But the ability of radar to figure out wind speed and the size of objects in the atmosphere also makes it possible for meteorologists to detect tornadoes, and even estimate their intensity, in real time. This is done daily by the National Weather Service and is how the agency generally knows to issue a tornado warning.

Civilians have access to much of the same radar data used by the Weather Service, which makes it possible for weather enthusiasts to follow along from home.

When people think of radar, they probably picture reflectivity. This basic output shows meteorologists the density of airborne objects in a certain volume, which makes it useful for estimating the type and intensity of precipitation. This output is most frequently shown on television and in weather apps.

A hook echo is a type of storm structure on reflectivity radar that shows the storm is rotating, and may produce a tornado. Ideally, such an echo looks like a spiral turning outward in a clockwise way, with the “thickness” of the precipitation increasing — or, if you will, a hook shape. The tornado is found at the spiral’s narrow apex.

Not all hook echoes will look so clean. Sometimes, the hook is embedded in a line of storms or is barely visible under a huge supercell. Sometimes — especially in the Mid-South — there is persistent indentation or notch in the larger cell. Other times, a storm is too far away from radar for the hook to be clearly evident.

A hook echo tells meteorologists that a storm is structured in such a way that a tornado may be imminent. But a far more important piece of the puzzle is wind speed and direction, which radar also can provide.
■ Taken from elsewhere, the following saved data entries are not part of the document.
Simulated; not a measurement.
{"material": "amorphous Si₅₉Al₄₁ oxynitride with 49% N", "family": "silicate glasses and oxynitrides", "design": {"base": "Si", "second": "Al", "second_percent": 41, "third": null, "third_percent": 0, "fourth": null, "fourth_percent": 0, "nitrogen": 49}, "nominal_atomic_percent": {"Al": 16.79, "N": 28.93, "O": 30.11, "Si": 24.16}, "method": "One cell of this glass, which learned potentials quenched from the melt and DFT then relaxed. One cell's values scatter about the glass's. Springs kept the hot anions from pairing. So fast a quench leaves more disorder than a real glass has, and the composition may really crystallise or unmix. VASP then calculated the cells in r²SCAN+rVV10 at one k-point, without spin. A cell counts as relaxed if no force is over 0.15 eV/Å. A learned potential proposes how the ions follow a strain or a field, and directions in which it slides are pinned. That can leave one cell's modulus a fifth too high. The moduli are Voigt's averages, an upper bound. Neighbours are counted within 1.32 times the cation's usual distance to its three nearest anions, and their means are over the cations. The mean bond length averages each kind of bond's median. The formation energy is from the elements' crystals and molecules, whose runs had their own cutoff and k-meshes, with no correction. The electrons' responses are plain r²SCAN's. The spectrum is of independent electrons on a finer mesh, with the empty bands raised by HSE06's shift. Tauc's line is fitted where α is 30,000 to 200,000 per cm, and no gap is given where it ends well below the cells' lowest transitions. The index is at 633 nm, from ε∞ in a finite field, with that spectrum's dispersion.", "check_against_measurements": {"summary": "Against measurements on dense films and bulk glasses of oxides and oxynitrides, this method's mean error, and its root-mean-square error in a change, were: density 1% low and 5% (45 cases); Young's modulus 18% low and 21% (29 cases); index 1% high and 3% (34 cases); dielectric constant κ 3% low and 37% (76 cases); Tauc gap 13% low and 23% (31 cases, and 1 with no value). Over amorphous materials of all sorts, they were 1% high and 2% for 50 bond lengths, and 1% high and 13% for 53 coordination numbers. No formation energy or thermal conductivity was compared.", "properties": {"density": {"bar": "met", "least_change_taken_as_resolved": "12%"}, "Young's modulus": {"bar": "missed, with an error in a change of 21% (23% among films), against a bar of 11% and 64% for predicting no change", "least_change_taken_as_resolved": "26%"}, "refractive index": {"bar": "missed, with an error in a change of 4.1% among films, against a bar of 3.5% and 19% for predicting no change", "least_change_taken_as_resolved": "7%"}, "dielectric constant κ": {"bar": "missed, with an error in a change of 37% (45% among films), against a bar of 15% and 90% for predicting no change", "least_change_taken_as_resolved": "57%"}, "Tauc gap": {"bar": "missed, with an error in a change of 23%, against a bar of 9% and 39% for predicting no change", "least_change_taken_as_resolved": "26%"}, "mean bond length": {"bar": "missed, with an error in a change of 2.7% among films, against a bar of 2% and 22% for predicting no change", "least_change_taken_as_resolved": "4%"}, "mean coordination number": {"bar": "missed, with an error in a change of 13% (15% among films), against a bar of 10% and 69% for predicting no change", "least_change_taken_as_resolved": "17%"}}}, "atoms_in_the_cell": {"Al": 16, "N": 28, "O": 30, "Si": 24}, "density_g_per_cm3": 2.927, "youngs_modulus_gpa": 174.411, "mean_coordination": 4.075, "mean_bond_length_angstrom": 1.755, "formation_energy_ev_per_atom": -2.065, "static_dielectric_constant": 7.591, "refractive_index": 1.811, "tauc_gap_ev": 5.37, "bulk_modulus_gpa": 122.891, "shear_modulus_gpa": 69.021, "electronic_dielectric_constant": 3.212, "hse06_gap_between_levels_at_gamma_ev": 4.762, "failures": [], "structure_from_the_learned_potential": {"cubic_cell_side_angstrom": 10.407, "positions_angstrom": {"Al": [[7.45, 4.76, 2.021], [0.821, 5.769, 5.823], [1.213, 1.969, 1.816], [1.899, 8.473, 6.644], [10.205, 0.334, 7.234], [5.406, 4.449, 4.292], [5.141, 5.76, 1.423], [8.987, 2.863, 10.118], [6.819, 1.518, 8.055], [3.742, 6.315, 7.045], [9.311, 8.663, 5.397], [2.717, 4.286, 2.505], [10.171, 7.709, 0.404], [4.767, 3.104, 1.342], [8.139, 5.88, 6.984], [3.841, 8.554, 1.154]], "N": [[2.693, 3.315, 8.862], [3.157, 2.265, 1.942], [2.571, 8.536, 8.342], [7.944, 7.431, 5.934], [1.467, 4.113, 5.604], [10.385, 9.464, 0.914], [3.652, 3.518, 4.073], [3.734, 4.662, 0.789], [0.496, 6.78, 9.344], [5.272, 2.492, 7.974], [6.421, 9.945, 1.565], [1.54, 8.728, 3.073], [0.647, 1.764, 0.001], [0.219, 6.542, 1.986], [9.226, 8.649, 3.483], [0.076, 0.887, 3.035], [5.875, 8.958, 4.624], [8.751, 5.422, 3.168], [0.444, 2.119, 7.517], [5.277, 1.072, 3.829], [3.127, 9.124, 5.441], [8.382, 5.997, 8.813], [4.406, 9.479, 10.143], [4.211, 4.684, 6.419], [9.926, 5.015, 6.974], [2.363, 7.61, 0.694], [5.744, 4.294, 2.471], [8.639, 1.306, 0.677]], "O": [[3.994, 9.48, 2.742], [6.745, 0.203, 9.553], [6.807, 4.82, 6.929], [6.531, 7.924, 9.583], [0.264, 9.002, 6.62], [6.743, 5.632, 0.581], [8.053, 2.569, 8.69], [2.559, 0.819, 4.023], [5.08, 4.863, 8.904], [7.851, 1.374, 3.862], [0.004, 6.867, 4.776], [3.036, 0.775, 8.547], [8.51, 7.43, 0.697], [6.911, 1.003, 6.349], [8.925, 4.09, 1.089], [5.064, 7.45, 6.445], [4.856, 9.807, 7.404], [3.033, 6.061, 8.809], [6.059, 2.209, 0.681], [5.96, 6.12, 4.371], [0.904, 3.834, 2.249], [3.169, 2.178, 6.365], [2.646, 6.011, 3.007], [9.402, 0.206, 5.578], [2.151, 6.743, 6.387], [5.047, 7.433, 1.608], [9.682, 2.722, 5.123], [0.023, 4.03, 9.413], [6.301, 3.208, 5.08], [9.702, 10.308, 8.836]], "Si": [[1.073, 2.703, 9.029], [4.723, 9.058, 5.958], [3.577, 4.634, 9.521], [5.617, 9.908, 3.142], [9.911, 0.386, 10.376], [3.06, 3.652, 5.675], [0.131, 3.364, 6.358], [7.032, 0.948, 0.705], [9.522, 6.956, 3.386], [5.506, 4.116, 7.474], [7.545, 6.736, 10.05], [6.049, 9.273, 10.332], [9.411, 1.318, 4.327], [6.417, 7.383, 5.215], [3.637, 2.14, 7.928], [2.728, 9.613, 3.887], [9.982, 5.505, 8.685], [10.008, 4.876, 2.103], [0.003, 9.597, 2.618], [6.589, 1.663, 4.9], [3.729, 1.854, 3.528], [3.731, 9.721, 8.644], [1.805, 7.172, 2.255], [2.089, 7.316, 9.442]]}}, "structure_relaxed_by_dft": {"cubic_cell_side_angstrom": 10.391, "positions_angstrom": {"Al": [[7.43, 4.735, 2.008], [0.829, 5.758, 5.805], [1.201, 1.968, 1.814], [1.891, 8.459, 6.634], [10.182, 0.334, 7.223], [5.389, 4.439, 4.286], [5.131, 5.753, 1.43], [8.988, 2.85, 10.096], [6.82, 1.504, 8.04], [3.743, 6.3, 7.032], [9.282, 8.66, 5.394], [2.712, 4.271, 2.501], [10.141, 7.703, 0.4], [4.754, 3.096, 1.323], [8.136, 5.876, 6.972], [3.842, 8.539, 1.163]], "N": [[2.697, 3.318, 8.842], [3.136, 2.27, 1.927], [2.562, 8.528, 8.335], [7.936, 7.42, 5.927], [1.47, 4.098, 5.6], [10.383, 9.447, 0.918], [3.643, 3.508, 4.061], [3.721, 4.667, 0.79], [0.496, 6.774, 9.338], [5.277, 2.485, 7.966], [6.416, 9.922, 1.559], [1.532, 8.715, 3.074], [0.64, 1.77, 10.391], [0.209, 6.541, 1.974], [9.2, 8.639, 3.485], [0.071, 0.895, 3.034], [5.864, 8.942, 4.622], [8.72, 5.421, 3.145], [0.449, 2.109, 7.499], [5.262, 1.064, 3.823], [3.125, 9.118, 5.437], [8.372, 5.989, 8.804], [4.397, 9.475, 10.139], [4.219, 4.671, 6.4], [9.913, 5.01, 6.963], [2.371, 7.591, 0.7], [5.727, 4.279, 2.462], [8.636, 1.299, 0.677]], "O": [[3.986, 9.469, 2.742], [6.742, 0.204, 9.531], [6.812, 4.819, 6.917], [6.504, 7.907, 9.546], [0.253, 8.983, 6.61], [6.731, 5.626, 0.581], [8.051, 2.562, 8.671], [2.543, 0.823, 4.013], [5.085, 4.863, 8.884], [7.832, 1.378, 3.85], [0.011, 6.841, 4.755], [3.03, 0.782, 8.549], [8.48, 7.444, 0.692], [6.898, 0.979, 6.333], [8.909, 4.077, 1.076], [5.054, 7.441, 6.444], [4.852, 9.795, 7.409], [3.037, 6.061, 8.789], [6.049, 2.195, 0.69], [5.942, 6.107, 4.375], [0.893, 3.835, 2.241], [3.179, 2.162, 6.352], [2.628, 5.991, 3.012], [9.387, 0.214, 5.567], [2.151, 6.73, 6.384], [5.055, 7.428, 1.626], [9.652, 2.737, 5.11], [0.038, 4.027, 9.396], [6.279, 3.201, 5.086], [9.692, 10.28, 8.823]], "Si": [[1.083, 2.692, 9.009], [4.718, 9.054, 5.958], [3.585, 4.635, 9.508], [5.613, 9.886, 3.137], [9.901, 0.378, 10.363], [3.062, 3.637, 5.66], [0.131, 3.357, 6.348], [7.034, 0.941, 0.712], [9.496, 6.949, 3.382], [5.514, 4.105, 7.458], [7.524, 6.728, 10.03], [6.04, 9.261, 10.307], [9.393, 1.327, 4.319], [6.412, 7.369, 5.212], [3.643, 2.138, 7.918], [2.716, 9.601, 3.885], [9.972, 5.499, 8.674], [9.983, 4.875, 2.092], [10.386, 9.589, 2.622], [6.569, 1.657, 4.889], [3.719, 1.847, 3.512], [3.72, 9.709, 8.643], [1.798, 7.159, 2.257], [2.089, 7.308, 9.436]]}}, "run_times": ["melt and quench on the learned potential PET-MAD-S 1.6 (with VASP's single points, to correct its pressure), 6 runs (98 to 100 atoms): 4,828 to 5,605 s each on 4 vCPUs (AMD EPYC).", "r²SCAN+rVV10 relaxation in VASP, 6 runs (98 to 100 atoms): 164 to 271 s each on 16 vCPUs (AMD EPYC, Intel Xeon).", "r²SCAN response to a field in VASP, 4 runs (98 to 100 atoms): 365 to 1,115 s each on 16 vCPUs (AMD EPYC, Intel Xeon).", "r²SCAN+rVV10 force constants in VASP, 4 runs (98 to 100 atoms): 310 to 391 s each on 16 vCPUs (AMD EPYC, Intel Xeon).", "r²SCAN+rVV10 elastic constants in VASP, 6 runs (98 to 100 atoms): 444 to 732 s each on 16 vCPUs (AMD EPYC, Intel Xeon).", "HSE06 levels in VASP, 4 runs (98 to 100 atoms): 71 to 93 s each on 16 vCPUs (AMD EPYC, Intel Xeon).", "r²SCAN optical spectrum in VASP, 4 runs (98 to 100 atoms): 349 to 726 s each on 16 vCPUs (AMD EPYC)."]}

14.12, "correction_included_in_hse06_ev": 0.04, "bonds_of_the_added_Ag": "O at 2.28, O at 2.33, O at 2.35, O at 2.39 Å", "unpaired_electrons_tried_in_either_method": [0, 2], "starts": {"HSE06": 2, "r²SCAN": 18}, "largest_force_ev_per_angstrom": 0.018, "relaxed_positions_of_atoms_that_moved_over_0.15_angstrom": {"O1": [4.28, 4.29, 0.81], "O2": [4.55, 3.33, 4.0], "O5": [0.5, 1.58, 9.55], "O7": [5.47, 7.92, 9.79], "O9": [3.05, 1.01, 10.13], "O11": [4.91, 6.3, 3.39], "O14": [1.97, 7.63, 7.24], "O16": [5.99, 8.13, 1.34], "O18": [1.37, 2.89, 5.06], "O19": [9.95, 8.45, 8.15], "O22": [9.59, 4.58, 1.12], "O24": [5.48, 10.69, 5.72], "O29": [8.15, 9.07, 2.2], "O30": [2.75, 4.57, 3.12], "O34": [4.22, 5.81, 8.56], "O35": [10.85, 2.71, 7.35], "O36": [5.02, 2.51, 7.04], "O37": [10.3, 9.93, 0.49], "O38": [9.1, 6.45, 9.83], "O39": [-0.15, 7.18, 0.59], "O41": [6.88, 1.1, 0.75], "O42": [2.96, 9.36, 10.48], "O43": [2.59, 1.69, 7.56], "O44": [10.87, 8.87, 5.6], "O47": [3.39, 1.5, 5.02], "O48": [9.01, 11.01, 8.96], "O49": [8.42, 10.05, 5.14], "O50": [7.53, 6.34, 1.34], "O51": [4.33, 1.73, 1.56], "O52": [5.13, 10.25, 0.27], "O54": [0.26, 4.01, 9.5], "O55": [10.3, 5.63, 7.57], "O56": [1.91, 4.34, 7.22], "O57": [6.13, 10.5, 2.8], "O58": [9.31, 7.46, 3.35], "O59": [3.13, 3.44, 9.36], "O60": [7.52, 5.76, 3.76], "O61": [0.58, 5.59, 4.8], "O62": [1.15, 8.13, 2.8], "O66": [8.74, 6.88, 5.97], "O67": [0.96, 9.84, 8.81], "O68": [3.46, 6.74, 0.64], "O70": [3.5, 6.03, 5.85], "O71": [8.05, 9.09, 10.51], "O72": [3.62, 9.49, 2.13], "Ti73": [6.78, 10.14, 1.15], "Ti74": [4.62, 7.12, 5.04], "Ti75": [4.48, 4.72, 2.64], "Ti76": [3.29, 5.28, 10.51], "Ti77": [9.39, 1.57, 7.84], "Ti78": [10.14, 7.28, 4.94], "Ti80": [3.47, 0.29, 0.92], "Ti86": [2.65, 2.85, 3.79], "Ti89": [2.69, 5.95, 7.54], "Ti91": [4.16, 8.36, 0.43], "Ti94": [2.39, 9.29, 3.46], "Ti95": [5.81, 2.57, 0.81], "Ti97": [1.66, 10.67, 10.33], "Ti99": [10.84, 4.45, 6.34], "Ti100": [9.66, 9.57, 9.67], "Ti101": [10.99, 5.95, 10.72], "Ti102": [1.53, 2.93, 8.63], "Ti103": [5.26, 2.17, 5.24], "Ti104": [4.28, 1.94, 8.57], "Ti105": [7.27, 7.53, 2.83], "Ag108": [0.4, 4.72, 2.7]}}]}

["Sr", 0.022, 0.7354, 0.8919], ["Al", 0.9729, 0.1969, 0.7683], ["O", 0.9625, 0.3808, 0.5305], ["O", 0.191, 0.2692, 0.5251], ["O", 0.7849, 0.931, 0.7867], ["O", 0.9566, 0.4765, 0.8604], ["O", 0.7115, 0.6938, 0.7733], ["O", 0.7958, 0.8745, 0.4806], ["O", 0.8775, 0.2987, 0.7899], ["O", 0.3661, 0.772, 0.5268], ["Al", 0.5003, 0.8994, 0.7112], ["Sr", 0.6995, 0.7117, 0.5371], ["O", 0.5887, 0.9126, 0.5467], ["O", 0.0152, 0.7855, 0.825], ["Sr", 0.1864, 0.4526, 0.564], ["N", 0.1213, 0.9861, 0.689], ["N", 0.3899, 0.8555, 0.419], ["Sr", 0.1584, 0.9823, 0.8322], ["Sr", 0.5128, 0.2511, 0.678], ["O", 0.4583, 0.2527, 0.5325], ["O", 0.7718, 0.4989, 0.5717], ["Sr", 0.9695, 0.9287, 0.7464], ["O", 0.7484, 0.9799, 0.9518], ["Sr", 0.9985, 0.7458, 0.4577], ["Al", 0.8304, 0.4681, 0.5282], ["O", 0.7313, 0.2942, 0.9122], ["N", 0.9568, 0.223, 0.947], ["Sr", 0.072, 0.4101, 0.9169], ["Sr", 0.8099, 0.2972, 0.6097], ["Sr", 0.7556, 0.0852, 0.6826], ["O", 0.9126, 0.8153, 0.5691], ["Sr", 0.3249, 0.0308, 0.6553], ["O", 0.8438, 0.1776, 0.5584], ["O", 0.8428, 0.4027, 0.979], ["N", 0.144, 0.6836, 0.5722], ["Sr", 0.8766, 0.9395, 0.8426], ["N", 0.3345, 0.9143, 0.9728], ["O", 0.8398, 0.5933, 0.5015], ["N", 0.3788, 0.9072, 0.5956], ["O", 0.5779, 0.7413, 0.4821], ["O", 0.731, 0.7108, 0.4224], ["Sr", 0.5111, 0.7348, 0.8027], ["O", 0.8651, 0.3741, 0.4], ["Sr", 0.5319, 0.4331, 0.5846], ["Al", 0.2447, 0.3864, 0.6467], ["Al", 0.2, 0.8589, 0.7054], ["O", 0.2892, 0.2536, 0.6707], ["O", 0.6387, 0.2791, 0.7283], ["Al", 0.5435, 0.309, 0.8318], ["O", 0.0355, 0.9904, 0.4296], ["O", 0.6488, 0.4243, 0.8336], ["O", 0.3011, 0.1255, 0.8532], ["Al", 0.3166, 0.1943, 0.5386], ["Sr", 0.8212, 0.3155, 0.8523], ["O", 0.4856, 0.3177, 0.9577], ["Sr", 0.0622, 0.1798, 0.5853], ["Sr", 0.8207, 0.0489, 0.4414], ["O", 0.1255, 0.6306, 0.984], ["O", 0.534, 0.7604, 0.6917], ["O", 0.5306, 0.029, 0.6855], ["O", 0.2389, 0.4849, 0.6854], ["Sr", 0.1311, 0.0835, 0.479], ["O", 0.117, 0.9598, 0.5743], ["O", 0.2397, 0.5639, 0.5055], ["O", 0.2341, 0.5031, 0.7782],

A radar product that many are probably less familiar with is velocity data, which indicates the speed and direction of airborne objects — or rain — detected by the technology. This type of radar data can show observers where rotation may be occurring within storms. Such rotation is a prerequisite for tornado formation.

Generally, velocity data is shown in green where winds are blowing toward the radar, and red where they are blowing away. When rotation is occurring, winds blow toward the radar and away from the radar in proximity — in most cases, red and green must touch. This is called a couplet.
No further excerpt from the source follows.